The resolution, which received a majority of support, directs the Kaimin to create a three-year repayment plan with ASUM for a $25,000 loan the newspaper was given this summer.
Once the plan is complete, it will be brought back to the ASUM Senate for approval.
During the debate, Senator Nico Heimlich-Bowler proposed an amendment to the resolution requiring the Kaimin give ASUM free advertising in the amount of $3,000 per year until the debt is paid off.
“I’m not entirely sure why we pay the Kaimin for advertising when they are one of our agencies anyway,” Heimlich-Bowler said.
President Hohman agreed, saying, “I have no idea why we pay the Kaimin after we give them money.”
Senator Peregrine Frissell said free advertising might hinder the ability of the Kaimin to pay back the loan.
“We’re taking away another revenue source,“ Frissell said.
Others said free advertising would threaten free press on campus.
“Free press doesn’t exist on college campuses,” vice president Sean McQuillan said, citing a Supreme Court case.
McQuillan proposed limiting the advertising to $3,000 per academic year, while others proposed a $1,000 limit.

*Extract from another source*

Calculated properties

We ran GAM on HfZr2Ni4Ge2Si2 (Immm) and found that its DOS near E_F (about ±0.4 eV) is 0.443 states/eV per atom and its Zr3Ni4Ge2Si2–Hf3Ni4Ge2Si2 mixing energy (Immm endmembers as reference) is 13.95 meV atom⁻¹. We ran r²SCAN on lithium at the gold position (12-fold site) in MgAu5Bi (P4/mmm) (1-in-20 replacement) and found that its DOS near E_F (about ±0.4 eV) is 0.340 states/eV per atom. We ran GGA-PBEsol on palladium at the gold position in Au12Ge (Im-3) (1-in-24 replacement) (remark: doubtful) and found that its DOS near E_F (about ±0.4 eV) is 0.358 states/eV per atom. We ran r²SCAN on bismuth at the selenium position (next to 3 Zr) in Zr2TiSe3Te3 (Cm) (1-in-9 replacement) and found that its DOS near E_F (about ±0.4 eV) is 0.314 states/eV per atom. When Sc6ON4 (C2/m) is calculated with GGA-PBEsol, the DOS near E_F (about ±0.4 eV) is 0.272 states/eV per atom, the G_H is 131.1 GPa, the isotropic Young's modulus in the Voigt–Reuss–Hill (VRH) scheme is 314.0 GPa, the frequency of the highest optical mode at Γ in the computed cell is 564.5 cm⁻¹, the Sc6N5–Sc6O5 mixing energy (C2/m endmembers as reference) is -39.91 meV atom⁻¹ and the ν_H is 0.198. When silver at the copper position (4-fold site) in La2PdCu3Al4 (C222) (1-in-9 replacement) is calculated with HISS, the DOS near E_F (about ±0.4 eV) is 0.510 states/eV per atom. Experiment gives Fe3S4 (Fd-3m) an ordered moment of 3 μB (for Fe, 10 K, neutron powder diffraction). We ran PBEsol+SOC on Fe3S4 (C2/m) and found that its DOS near E_F (about ±0.4 eV) is 0.843 states/eV per atom, its maximum atom-resolved spin moment is 1.161 Bohr magnetons and its maximum on-site orbital magnetic moment (absolute value) is 0.024 Bohr magnetons. We ran DFT-LDA on Cd4SnSe2Te3 (C2) and found that its DOS near E_F (about ±0.4 eV) is 0.207 states/eV per atom. We ran r²SCAN on Co2Ga2Sn (P-3m1) and found that its DOS near E_F (about ±0.4 eV) is 0.705 states/eV per atom. We ran r²SCAN on germanium at the iron position in FeIr3 (Pm-3m) (1-in-8 replacement) and found that its DOS near E_F (about ±0.4 eV) is 0.871 states/eV per atom, its spin polarization near E_F is 21.26 %, its total spin moment per cell is 25.81 Bohr magnetons and its maximum atom-resolved spin moment is 3.260 Bohr magnetons. We ran GGA-PBEsol on neutral tantalum on the titanium site in Ti2Ta4Nb (P-1) (35 atoms per supercell) and found that its DOS near E_F (about ±0.4 eV) is 1.439 states/eV per atom. We ran HSE03 on Hf3PtS4Te4 (P2/m) and found that its DOS near E_F (about ±0.4 eV) is 0.217 states/eV per atom. When Hf4Ti2Si3Ge (Cm) is calculated with GGA-PBEsol, the DOS near E_F (about ±0.4 eV) is 0.663 states/eV per atom and the Hf2TiSi2–Hf2TiGe2 mixing energy (C2/m endmembers as reference) is 11.07 meV atom⁻¹. When Ag2Cu7 (C2/m) is calculated with GGA-PBEsol, the DOS near E_F (about ±0.4 eV) is 0.296 states/eV per atom. We ran r²SCAN on neutral iron on the nickel site in FePtNi2 (P4/mmm) (32 atoms per supercell) and found that its DOS near E_F (about ±0.4 eV) is 0.604 states/eV per atom, its spin polarization near E_F is -60.05 %, its total spin moment per cell is 44.37 Bohr magnetons and its maximum atom-resolved spin moment is 3.364 Bohr magnetons. We ran r²SCAN on iodine at the sulfur position (site 6 of 7) in Ta3WS7Se (Cm) (1-in-21 replacement) and found that its DOS near E_F (about ±0.4 eV) is 0.472 states/eV per atom. When a neutral vacant rubidium site in Rb2NaVF6 (Fm-3m) (30 atoms per supercell) is calculated with r²SCAN, the DOS near E_F (about ±0.4 eV) is 0.268 states/eV per atom, the spin polarization near E_F is 100 %, the total spin moment per cell is 5 Bohr magnetons and the maximum atom-resolved spin moment is 1.663 Bohr magnetons. When a neutral vacant platinum site in Ca2PtPdSn4 (Amm2) (32 atoms per supercell) is calculated with r²SCAN, the DOS near E_F (about ±0.4 eV) is 0.344 states/eV per atom. We ran HSE on CaZn (P6_3/mmc) and found that its DOS near E_F (about ±0.4 eV) is 0.597 states/eV per atom. We ran r²SCAN+D3(BJ)-ATM on a neutral H interstitial in La4RhO7 (C2/m) (36-atom cell) and found that its DOS near E_F (about ±0.4 eV) is 0.177 states/eV per atom. When a neutral vacant barium site (14-fold site) in Ba4CaInAl5 (P-6m2) (44 atoms per supercell) is calculated with GGA-PBEsol, the DOS near E_F (about ±0.4 eV) is 0.659 states/eV per atom. We ran r²SCAN on AgCuO2 (P6_3/mmc) and found that its DOS near E_F (about ±0.4 eV) is 0.209 states/eV per atom, its spin polarization near E_F is 43.85 % and its maximum atom-resolved spin moment is 0.979 Bohr magnetons. When IrPtGe2Si2 (C2/m) is calculated with GGA-PBEsol, the DOS near E_F (about ±0.4 eV) is 0.247 states/eV per atom. We ran r²SCAN on zinc at the niobium position in Nb3In (Pm-3n) (1-in-24 replacement) and found that its DOS near E_F (about ±0.4 eV) is 1.010 states/eV per atom.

That amendment was eventually voted down, with some senators saying they wanted a limit to be written in the three-year payment plan instead.
Editor-in-Chief Ric Sanchez and Business Manager Nick McKinney spoke during the public comment period, thanking ASUM for their support during the summer and asking for continued support.
“We look forward to working with you,” McKinney said.
ASUM also amended how it handles student groups that go deeply into debt.
The old policy deducted the amount of the deficit from the group’s budget for the next year.
The new policy requires the debt is paid in full by the end of the fiscal year, or the group must appeal to the board on budget and finance.
Hohman amended the resolution to say that payment plans could “have the effect of actually closing down the entire organization.”
He said he doesn’t want organizations to think that ASUM is obligated to cover their debts, and that groups should know large deficits could have consequences such as no longer existing.
During the meeting, vice president Sean McQuillan also announced that two senators resigned.